Data and Variables
Dagu provides multiple ways to handle data and variables in your DAGs, from simple environment variables to complex parameter passing between steps.
Environment Variables
Define variables accessible throughout the DAG:
env:
- SOME_DIR: ${HOME}/batch
- SOME_FILE: ${SOME_DIR}/some_file
steps:
- name: task
dir: ${SOME_DIR}
command: python main.py ${SOME_FILE}
Dotenv Files
Specify .env
files to load environment variables from. By default, no env files are loaded unless explicitly specified.
dotenv: .env # Specify a candidate dotenv file
# Or specify multiple candidate files
dotenv:
- .env
- .env.local
- configs/.env.prod
Files can be specified as:
- Absolute paths
- Relative to the DAG file directory
- Relative to the base config directory
- Relative to the user's home directory
Parameters
Positional Parameters
Define default positional parameters that can be overridden:
params: param1 param2 # Default values for $1 and $2
steps:
- name: parameterized task
command: python main.py $1 $2 # Will use command-line args or defaults
Named Parameters
Define default named parameters that can be overridden:
params:
- FOO: 1 # Default value for ${FOO}
- BAR: "`echo 2`" # Default value for ${BAR}, using command substitution
steps:
- name: named params task
command: python main.py ${FOO} ${BAR} # Will use command-line args or defaults
Output Handling
Capture Output
Store command output in variables:
steps:
- name: capture
command: "echo foo"
output: FOO # Will contain "foo"
Output Size Limits: To prevent memory issues from large command outputs, Dagu enforces a size limit on captured output. By default, this limit is 1MB. If a step's output exceeds this limit, the step will fail with an error.

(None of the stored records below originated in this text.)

They can include metastable forms and reference structures, such as a clean host or a free molecule. Learned potentials proposed many of the starting structures, and made any amorphous part.

A reaction's end (Al48Ga60HO161, charge +1), relaxed in r2SCAN:
270
Lattice="10.5862 0 0 0.3246 10.5813 0 0 0 25.3893" pbc="T T T"
Al 0.453 9.931 0.036
Ga 5.96 8.682 0.136
Ga 3.671 6.655 0.222
Ga 7.822 0.143 0.429
Ga 9.874 2.251 0.358
Ga 1.68 4.235 0.443
O 3.371 4.852 0.818
O 5.44 6.94 0.787
O 7.599 9.073 1.039
O 0.98 2.67 1.088
O 0.391 5.515 1.077
O 4.755 9.95 1.106
O 9.585 0.467 1.185
O 3.874 1.909 1.24
O 6.199 4.017 1.162
O 8.381 6.134 1.167
O 6.646 1.432 1.266
O 2.602 7.69 1.285
O 10.482 8.489 1.313
O 1.842 10.426 1.315
O 8.807 3.385 1.409
Ga 6.452 5.88 2.021
Ga 4.335 3.759 2.086
Ga 2.074 1.597 2.232
Ga 1.034 7.18 2.245
Ga 8.687 8.019 2.188
Ga 3.207 9.271 2.168
Ga 5.065 0.788 2.419
Ga 7.266 2.895 2.484
Ga 9.379 4.942 2.48
Ga 10.84 10.106 2.634
O 4.936 5.304 3.128
O 2.762 3.205 3.165
O 7.118 7.354 3.158
O 3.314 0.379 3.297
O 5.502 2.52 3.334
O 9.893 6.71 3.261
O 7.665 4.632 3.36
O 2.069 6.027 3.43
O 4.284 8.184 3.419
O 1.489 8.826 3.408
O 0.628 1.071 3.491
O 9.257 9.44 3.459
O 6.452 10.252 3.51
O 8.323 1.761 3.6
O 10.518 3.924 3.574
Ga 3.782 6.491 3.952
Ga 5.985 8.53 4.01
Ga 10.007 2.258 4.148
Ga 1.658 4.353 4.067
Ga 7.792 0.096 4.152
Ga 3.199 0.515 5.15
Ga 9.76 6.875 5.13
Ga 5.382 2.641 5.19
Ga 7.565 4.76 5.205
Ga 1.388 8.947 5.245
O 4.897 0.954 5.721
O 9.267 5.203 5.734
O 0.852 7.275 5.749
O 7.077 3.076 5.756
O 3.071 9.429 5.755
O 4.227 3.837 5.933
O 1.495 4.483 5.935
O 6.416 5.956 5.943
O 3.67 6.602 5.863
O 5.869 8.705 5.897
O 7.692 0.253 5.995
O 2.067 1.709 5.958
O 9.874 2.379 5.998
O 8.616 8.049 5.95
O 10.8 10.158 5.98
Ga 4.856 5.377 6.928
Ga 7.059 7.484 6.947
Ga 4.106 8.344 6.933
Ga 0.511 1.125 6.974
Ga 8.113 2.016 7.009
Ga 2.685 3.245 6.96
Ga 10.297 4.137 6.981
Ga 1.906 6.227 6.953
Ga 9.241 9.582 6.977
Ga 6.262 10.475 6.965
O 9.323 0.759 8.007
O 6.555 1.433 8.006
O 0.928 2.889 7.982
O 8.741 3.561 8.012
O 3.113 5.016 7.979
O 0.356 5.654 8.01
O 5.288 7.118 7.968
O 2.539 7.769 7.962
O 7.47 9.224 7.987
O 4.729 9.878 7.982
O 1.546 0.061 8.217
O 3.725 2.189 8.204
O 5.891 4.32 8.205
O 8.085 6.427 8.22
O 10.272 8.527 8.232
Ga 3.249 0.499 8.741
Ga 5.41 2.64 8.768
Ga 7.581 4.755 8.774
Ga 9.783 6.847 8.781
Ga 1.393 8.954 8.763
Ga 0.811 3.02 9.831
Ga 2.995 5.141 9.84
Ga 5.181 7.246 9.823
Ga 7.358 9.36 9.837
Ga 9.216 0.873 9.858
O 0.319 1.342 10.41
O 2.5 3.464 10.406
O 4.681 5.585 10.432
O 6.866 7.689 10.428
O 9.037 9.783 10.464
O 3.137 0.631 10.608
O 8.059 2.088 10.614
O 5.307 2.771 10.639
O 10.24 4.224 10.593
O 7.485 4.883 10.65
O 4.025 8.428 10.616
O 1.266 9.082 10.63
O 6.202 10.571 10.596
O 1.841 6.33 10.652
O 9.66 6.992 10.666
Ga 1.372 0.262 11.608
Ga 6.494 1.526 11.615
Ga 3.551 2.404 11.642
Ga 8.696 3.63 11.602
Ga 0.286 5.742 11.644
Ga 7.898 6.607 11.65
Ga 2.465 7.867 11.643
Ga 4.656 9.985 11.594
Ga 5.708 4.518 11.687
Ga 10.098 8.71 11.689
O 2.018 1.784 12.629
O 2.9 9.6 12.649
O 10.722 10.274 12.638
O 4.753 1.171 12.7
O 6.956 3.288 12.703
O 4.138 3.953 12.657
O 9.167 5.368 12.71
O 6.339 6.063 12.689
O 7.533 0.459 12.831
O 9.741 2.573 12.815
O 0.69 7.529 12.78
O 8.505 8.106 12.78
O 5.702 8.933 12.827
O 1.301 4.675 12.864
O 3.467 6.849 12.945
Ga 9.233 0.902 13.338
Ga 0.86 2.972 13.367
Ga 2.978 5.148 13.449
Ga 5.167 7.286 13.409
Ga 7.367 9.397 13.431
H 8.009 7.148 14.292
Al 2.853 9.712 14.41
Al 4.692 1.205 14.501
Al 6.927 3.341 14.489
Al 9.308 5.32 14.489
Al 0.542 7.713 14.612
O 4.502 10.132 14.918
O 6.327 1.739 14.969
O 8.603 3.803 15.026
O 8.007 6.494 15.023
O 1.395 0.281 15.107
O 0.224 5.993 15.116
O 9.125 0.94 15.19
O 0.772 2.933 15.206
O 5.681 4.472 15.155
O 2.207 8.232 15.154
O 2.921 5.066 15.267
O 5.424 7.38 15.275
O 7.337 9.475 15.305
O 3.565 2.307 15.357
Al 6.411 5.99 15.799
Al 1.906 1.756 16.022
Al 10.712 10.349 15.993
Al 4.082 3.896 16.088
Al 7.304 0.745 16.165
Al 9.671 2.713 16.214
Al 5.572 9.073 16.172
Al 1.385 5.158 16.445
Al 8.422 8.614 16.773
O 5.614 0.18 17.028
O 7.973 2.324 17.023
Al 2.373 8.294 16.958
O 0.143 1.365 17.077
O 10.479 4.181 17.178
O 7.02 5.317 17.274
O 3.973 9.045 17.25
O 2.65 4.138 17.412
O 1.518 6.779 17.353
O 6.742 8.171 17.414
O 1.076 9.462 17.411
O 8.608 10.307 17.372
O 2.613 1.041 17.555
O 5.125 3.611 17.657
O 9.296 7.283 17.689
Al 4.093 0.147 17.925
Al 6.987 3.437 18.07
Al 1.071 0.431 18.279
Al 8.213 5.995 18.35
Al 3.805 4.136 18.721
Al 0.36 7.441 18.715
Al 7.728 0.559 18.941
Al 10.195 4.117 18.913
O 8.437 4.293 18.963
O 6.594 1.951 19.153
Al 6.569 8.279 19.195
O 10.663 5.768 19.546
O 2.066 7.908 19.627
O 4.367 0.447 19.671
O 4.143 5.579 19.667
O 7.463 6.811 19.722
O 4.868 8.351 19.74
O 7.497 9.636 19.785
O 1.136 0.175 19.949
O 9.109 0.705 19.945
O 0.442 2.885 19.851
O 10.274 8.605 19.917
O 3.473 2.945 19.983
Al 3.564 7.181 20.151
Al 5.19 2.087 20.29
Al 1.924 3.074 20.813
Al 4.384 9.736 20.822
Al 10.514 1.282 20.924
Al 1.201 9.116 20.872
Al 9.043 9.602 20.915
O 5.795 3.728 20.973
Al 0.303 5.822 21.307
Al 5.004 5.301 21.353
Al 7.97 6.491 21.406
O 1.65 4.666 21.659
O 9.222 5.231 21.832
O 4.055 6.855 21.825
O 2.886 9.429 21.776
O 1.561 1.826 21.948
O 8.633 8.026 21.939
O 10.592 10.235 21.937
O 5.388 1.476 21.975
O 0.882 7.328 21.998
O 6.383 6.25 22.07
O 5.52 9.32 22.098
O 9.49 2.211 22.251
O 8.132 10.549 22.342
Al 6.145 0.069 22.762
Al 5.595 3.136 22.776
O 4.269 4.4 22.769
Al 5.462 7.644 22.845
Al 8.88 3.734 22.91
Al 9.247 0.651 23.241
Al 2.628 4.759 23.173
O 7.181 3.704 23.496
Al 3.086 9.407 23.574
Al 1.725 1.717 23.679
Al 0.962 7.367 23.737
Al 8.61 8.284 23.695
O 6.9 7.958 23.999
O 3.044 0.53 24.101
O 2.041 3.404 24.148
O 2.173 6.129 24.215
O 9.851 7.034 24.243
O 4.249 8.155 24.198
O 1.509 8.947 24.266
O 0.228 1.023 24.364
O 5.264 2.413 24.413
O 9.747 4.147 24.412
O 9.402 9.722 24.414
O 6.186 10.494 24.512
O 8.253 1.668 24.683
Al 4.477 0.968 25.151
Al 6.813 2.877 25.156
Al 9.574 5.653 25.305

A reaction's end (Al48Ga60HO161, charge +1), relaxed in r2SCAN:
270
Lattice="10.5862 0 0 0.3246 10.5813 0 0 0 25.3893" pbc="T T T"
Al 0.46 9.921 0.034
Ga 5.97 8.67 0.132
Ga 3.679 6.644 0.228
Ga 7.83 0.134 0.426
Ga 9.877 2.246 0.351
Ga 1.69 4.223 0.451
O 3.38 4.843 0.824
O 5.448 6.933 0.79
O 7.606 9.065 1.036
O 0.982 2.66 1.09
O 0.398 5.503 1.076
O 4.763 9.944 1.102
O 9.59 0.46 1.181
O 3.881 1.901 1.238
O 6.203 4.009 1.159
O 8.386 6.124 1.165
O 6.652 1.427 1.26
O 2.608 7.685 1.282
O 10.488 8.484 1.31
O 1.848 10.421 1.313
O 8.812 3.381 1.408
Ga 6.46 5.875 2.025
Ga 4.344 3.753 2.089
Ga 2.08 1.593 2.231
Ga 1.04 7.179 2.246
Ga 8.693 8.016 2.188
Ga 3.212 9.268 2.166
Ga 5.067 0.787 2.419
Ga 7.272 2.894 2.481
Ga 9.384 4.941 2.482
Ga 10.844 10.107 2.631
O 4.942 5.302 3.132
O 2.767 3.202 3.166
O 7.123 7.354 3.16
O 3.317 0.379 3.296
O 5.506 2.521 3.332
O 9.897 6.712 3.258
O 7.667 4.634 3.357
O 2.075 6.027 3.428
O 4.288 8.184 3.416
O 1.492 8.827 3.406
O 0.632 1.07 3.491
O 9.261 9.441 3.457
O 6.457 10.252 3.507
O 8.328 1.763 3.598
O 10.525 3.926 3.572
Ga 3.787 6.492 3.954
Ga 5.988 8.532 4.01
Ga 10.013 2.26 4.146
Ga 1.664 4.353 4.068
Ga 7.796 0.098 4.151
Ga 3.19 0.534 5.149
Ga 9.756 6.893 5.126
Ga 5.376 2.66 5.187
Ga 7.56 4.779 5.204
Ga 1.384 8.964 5.244
O 4.891 0.973 5.716
O 9.263 5.221 5.728
O 0.849 7.292 5.744
O 7.071 3.094 5.753
O 3.067 9.448 5.755
O 4.225 3.856 5.936
O 1.496 4.5 5.932
O 6.409 5.974 5.94
O 3.667 6.617 5.863
O 8.61 8.067 5.943
O 5.861 8.721 5.894
O 7.686 0.272 5.991
O 2.062 1.731 5.96
O 9.871 2.403 5.994
O 10.796 10.18 5.975
Ga 4.853 5.397 6.935
Ga 1.906 6.245 6.948
Ga 7.054 7.501 6.946
Ga 4.103 8.365 6.934
Ga 0.503 1.151 6.976
Ga 8.106 2.041 7.005
Ga 2.679 3.268 6.966
Ga 10.293 4.156 6.976
Ga 9.236 9.603 6.971
Ga 6.254 10.497 6.958
O 9.317 0.793 7.994
O 6.548 1.453 8.011
O 0.921 2.918 7.989
O 8.736 3.586 8.011
O 3.112 5.04 7.983
O 0.357 5.669 8.002
O 5.282 7.142 7.971
O 2.533 7.791 7.956
O 7.461 9.245 7.973
O 4.723 9.905 7.984
O 1.538 0.086 8.215
O 3.72 2.213 8.204
O 5.891 4.344 8.212
O 8.081 6.447 8.218
O 10.267 8.545 8.218
Ga 3.238 0.526 8.741
Ga 5.403 2.667 8.77
Ga 7.58 4.778 8.791
Ga 9.784 6.862 8.77
Ga 1.385 8.977 8.753
Ga 9.192 0.948 9.841
Ga 0.792 3.078 9.841
Ga 2.987 5.179 9.846
Ga 5.172 7.286 9.829
Ga 7.35 9.392 9.815
O 0.298 1.396 10.408
O 2.489 3.503 10.409
O 4.674 5.625 10.442
O 6.854 7.729 10.434
O 9.029 9.849 10.413
O 5.877 0.002 10.633
O 3.116 0.674 10.609
O 8.04 2.167 10.601
O 5.284 2.806 10.642
O 10.222 4.273 10.629
O 9.675 7.013 10.64
O 4.001 8.47 10.605
O 1.257 9.121 10.617
O 7.472 4.929 10.665
O 1.837 6.367 10.659
Ga 1.35 0.316 11.606
Ga 6.477 1.593 11.601
Ga 8.674 3.693 11.641
Ga 2.459 7.899 11.648
Ga 10.107 8.761 11.617
Ga 4.613 10.025 11.592
Ga 3.529 2.448 11.66
Ga 5.698 4.571 11.703
Ga 0.268 5.797 11.674
Ga 7.906 6.646 11.675
O 1.984 1.838 12.636
O 8.541 8.202 12.629
O 10.704 10.315 12.618
O 4.725 1.192 12.711
O 6.928 3.336 12.721
O 4.132 3.992 12.67
O 6.343 6.102 12.716
O 2.865 9.643 12.652
O 7.527 0.543 12.791
O 9.715 2.633 12.839
O 9.12 5.459 12.773
O 0.686 7.57 12.765
O 5.631 8.954 12.838
O 1.298 4.724 12.863
O 3.463 6.891 12.964
Ga 7.333 9.428 13.146
Ga 9.233 0.949 13.322
Ga 0.831 3.041 13.384
Ga 2.969 5.189 13.457
Ga 5.168 7.291 13.461
Al 2.782 9.749 14.416
Al 4.676 1.205 14.513
Al 6.893 3.4 14.515
Al 9.144 5.538 14.595
Al 0.511 7.722 14.581
O 4.452 10.127 14.94
O 6.311 1.767 14.986
H 8.617 9.353 14.963
O 1.319 0.294 15.135
O 8.546 3.912 15.07
O 0.187 6.033 15.12
O 7.609 9.557 15.053
O 9.116 1.013 15.175
O 0.756 2.967 15.222
O 5.679 4.545 15.213
O 2.143 8.264 15.164
O 2.895 5.076 15.27
O 5.366 7.398 15.321
O 3.545 2.314 15.354
O 8.037 6.712 15.388
Al 6.452 6.06 15.932
Al 1.875 1.764 16.017
Al 7.349 0.742 16.115
Al 4.069 3.908 16.092
Al 10.578 10.401 16.121
Al 9.656 2.779 16.203
Al 5.399 8.999 16.241
Al 1.359 5.17 16.436
Al 8.451 8.232 16.646
O 5.63 0.073 16.967
O 7.978 2.276 17.041
Al 2.288 8.316 16.971
O 0.114 1.407 17.115
O 10.47 4.2 17.193
O 8.684 10.175 17.233
O 3.896 9.052 17.296
O 2.644 4.155 17.418
O 6.931 5.248 17.422
O 1.49 6.781 17.366
O 6.723 8.114 17.356
O 1.021 9.498 17.422
O 2.606 1.056 17.55
O 5.094 3.499 17.659
O 9.316 7.146 17.793
Al 4.095 0.172 17.914
Al 6.966 3.381 18.094
Al 1.067 0.458 18.297
Al 8.212 5.876 18.429
Al 3.802 4.09 18.722
Al 0.361 7.357 18.771
Al 7.792 0.494 18.857
Al 10.229 4.061 18.929
O 8.467 4.193 19.005
O 6.614 1.867 19.14
Al 6.603 8.236 19.163
O 10.706 5.694 19.591
O 2.084 7.869 19.635
O 4.385 0.415 19.655
O 4.163 5.535 19.661
O 4.899 8.312 19.714
O 7.547 9.591 19.721
O 0.486 2.826 19.848
O 7.464 6.77 19.75
O 9.157 0.659 19.89
O 10.299 8.558 19.939
O 1.175 0.141 19.955
O 3.49 2.905 19.995
Al 3.591 7.142 20.133
Al 5.218 2.044 20.283
Al 1.95 3.034 20.834
Al 4.405 9.694 20.802
Al 10.536 1.245 20.921
Al 1.228 9.085 20.87
Al 9.061 9.57 20.899
O 5.822 3.691 20.957
Al 5.028 5.267 21.343
Al 0.322 5.774 21.345
Al 7.98 6.469 21.434
O 1.666 4.62 21.684
O 4.081 6.827 21.809
O 2.912 9.399 21.773
O 9.231 5.207 21.853
O 8.642 8.007 21.946
O 10.604 10.213 21.929
O 5.397 1.444 21.971
O 1.574 1.788 21.963
O 0.901 7.289 22.013
O 6.397 6.208 22.095
O 5.55 9.285 22.075
O 9.499 2.185 22.235
O 8.145 10.534 22.314
Al 6.16 0.038 22.751
Al 5.609 3.102 22.768
O 4.286 4.366 22.754
Al 5.475 7.617 22.842
Al 8.887 3.701 22.911
Al 9.256 0.628 23.23
Al 2.654 4.73 23.186
O 7.188 3.678 23.493
Al 3.097 9.387 23.57
Al 1.738 1.695 23.692
Al 0.977 7.343 23.75
Al 8.624 8.262 23.702
O 6.912 7.94 24
O 3.054 0.506 24.105
O 2.064 3.38 24.163
O 2.195 6.106 24.221
O 9.863 7.011 24.25
O 4.262 8.137 24.19
O 1.518 8.93 24.265
O 0.234 1.006 24.363
O 5.269 2.391 24.409
O 9.757 4.118 24.414
O 9.409 9.707 24.407
O 6.197 10.474 24.502
O 8.259 1.652 24.675
Al 4.487 0.947 25.153
Al 6.813 2.86 25.156
Al 9.579 5.628 25.307

A reaction's end (Al48Ga60HO161, charge +1), relaxed in r2SCAN:
270
Lattice="10.5862 0 0 0.3246 10.5813 0 0 0 25.3893" pbc="T T T"
Al 0.448 9.941 0.027
Ga 5.964 8.685 0.128
Ga 3.672 6.659 0.221
Ga 9.871 2.256 0.347
Ga 7.817 0.149 0.414
Ga 1.681 4.236 0.45
O 3.371 4.858 0.818
O 5.442 6.944 0.782
O 7.601 9.079 1.032
O 0.977 2.67 1.085
O 0.392 5.519 1.071
O 4.759 9.956 1.101
O 9.582 0.47 1.173
O 3.876 1.914 1.241
O 6.199 4.025 1.164
O 8.383 6.138 1.161
O 6.647 1.439 1.262
O 2.603 7.697 1.281
O 10.481 8.494 1.304
O 1.841 10.432 1.312
O 8.804 3.389 1.402
Ga 6.452 5.886 2.019
Ga 4.336 3.764 2.086
Ga 2.074 1.602 2.231
Ga 1.035 7.188 2.243
Ga 8.686 8.026 2.183
Ga 3.209 9.277 2.165
Ga 5.066 0.793 2.419
Ga 7.267 2.899 2.484
Ga 9.379 4.948 2.474
Ga 10.839 10.113 2.627
O 4.936 5.31 3.128
O 2.76 3.211 3.162
O 7.118 7.36 3.154
O 3.315 0.384 3.298
O 5.504 2.524 3.336
O 9.894 6.716 3.258
O 7.667 4.637 3.36
O 2.07 6.033 3.429
O 4.284 8.189 3.418
O 1.487 8.832 3.405
O 0.626 1.076 3.489
O 9.257 9.446 3.455
O 6.453 10.256 3.51
O 8.325 1.766 3.6
O 10.519 3.93 3.569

You can configure the maximum output size at the DAG level:
# Set maximum output size to 5MB for all steps in this DAG
maxOutputSize: 5242880 # 5MB in bytes
steps:
- name: large-output
command: "cat large-file.txt"
output: CONTENT # Will fail if file exceeds 5MB
Redirect Output
Send output to files:
steps:
- name: redirect stdout
command: "echo hello"
stdout: "/tmp/hello"
- name: redirect stderr
command: "echo error message >&2"
stderr: "/tmp/error.txt"
JSON References
You can use JSON references in fields to dynamically expand values from variables. JSON references are denoted using the ${NAME.path.to.value}
syntax, where NAME
refers to a variable name and path.to.value
specifies the path in the JSON to resolve. If the data is not JSON format, the value will not be expanded.
Examples:
steps:
- name: child DAG
run: sub_workflow
output: SUB_RESULT
- name: use output
command: echo "The result is ${SUB_RESULT.outputs.finalValue}"
If SUB_RESULT
contains:
{
"outputs": {
"finalValue": "success"
}
}
Then the expanded value of ${SUB_RESULT.outputs.finalValue}
will be success
.
Step ID References
You can assign short identifiers to steps and use them to reference step properties in subsequent steps. This is particularly useful when you have long step names or want cleaner variable references:
steps:
- name: extract customer data
id: extract # Short identifier
command: python extract.py
output: DATA
- name: validate extracted data
id: validate
command: python validate.py
depends:
- extract # Can use ID in dependencies
- name: process if valid
command: |
# Reference step properties using IDs
echo "Exit code: ${extract.exit_code}"
echo "Stdout path: ${extract.stdout}"
echo "Stderr path: ${extract.stderr}"
depends:
- validate
Available step properties when using ID references:
${id.stdout}
: Path to stdout file${id.stderr}
: Path to stderr file${id.exit_code}
: Exit code of the step
Command Substitution
Use command output in configurations:
env:
TODAY: "`date '+%Y%m%d'`"
steps:
- name: use date
command: "echo hello, today is ${TODAY}"
Sub-workflow Data
The result of the sub workflow will be available from the standard output of the sub workflow in JSON format.
steps:
- name: sub workflow
run: sub_workflow
params: "FOO=BAR"
output: SUB_RESULT
- name: use sub workflow output
command: echo $SUB_RESULT
Example output format:
{
"name": "sub_workflow",
"params": "FOO=BAR",
"outputs": {
"RESULT": "ok"
}
}
Passing Data Between Steps
Through Output Variables
steps:
- name: get config
command: echo '{"env": "prod", "replicas": 3, "region": "us-east-1"}'
output: CONFIG
- name: get secrets
command: vault read -format=json secret/app
output: SECRETS
- name: deploy
command: |
kubectl set env deployment/app \
REGION=${CONFIG.region} \
API_KEY=${SECRETS.data.api_key}
kubectl scale --replicas=${CONFIG.replicas} deployment/app
depends: [get config, get secrets]
Through Files
steps:
- name: generate data
command: python generate.py
stdout: /tmp/data.json
- name: process data
command: python process.py < /tmp/data.json
depends: generate data
Global Configuration
Common settings can be shared using $HOME/.config/dagu/base.yaml
. This is useful for setting default values for:
env
- Shared environment variablesparams
- Default parameterslogDir
- Default log directory- Other organizational defaults
Example base configuration:
# ~/.config/dagu/base.yaml
env:
- ENVIRONMENT: production
- API_ENDPOINT: https://api.example.com
params:
- DEFAULT_BATCH_SIZE: 100
logDir: /var/log/dagu
Individual DAGs inherit these settings and can override them as needed.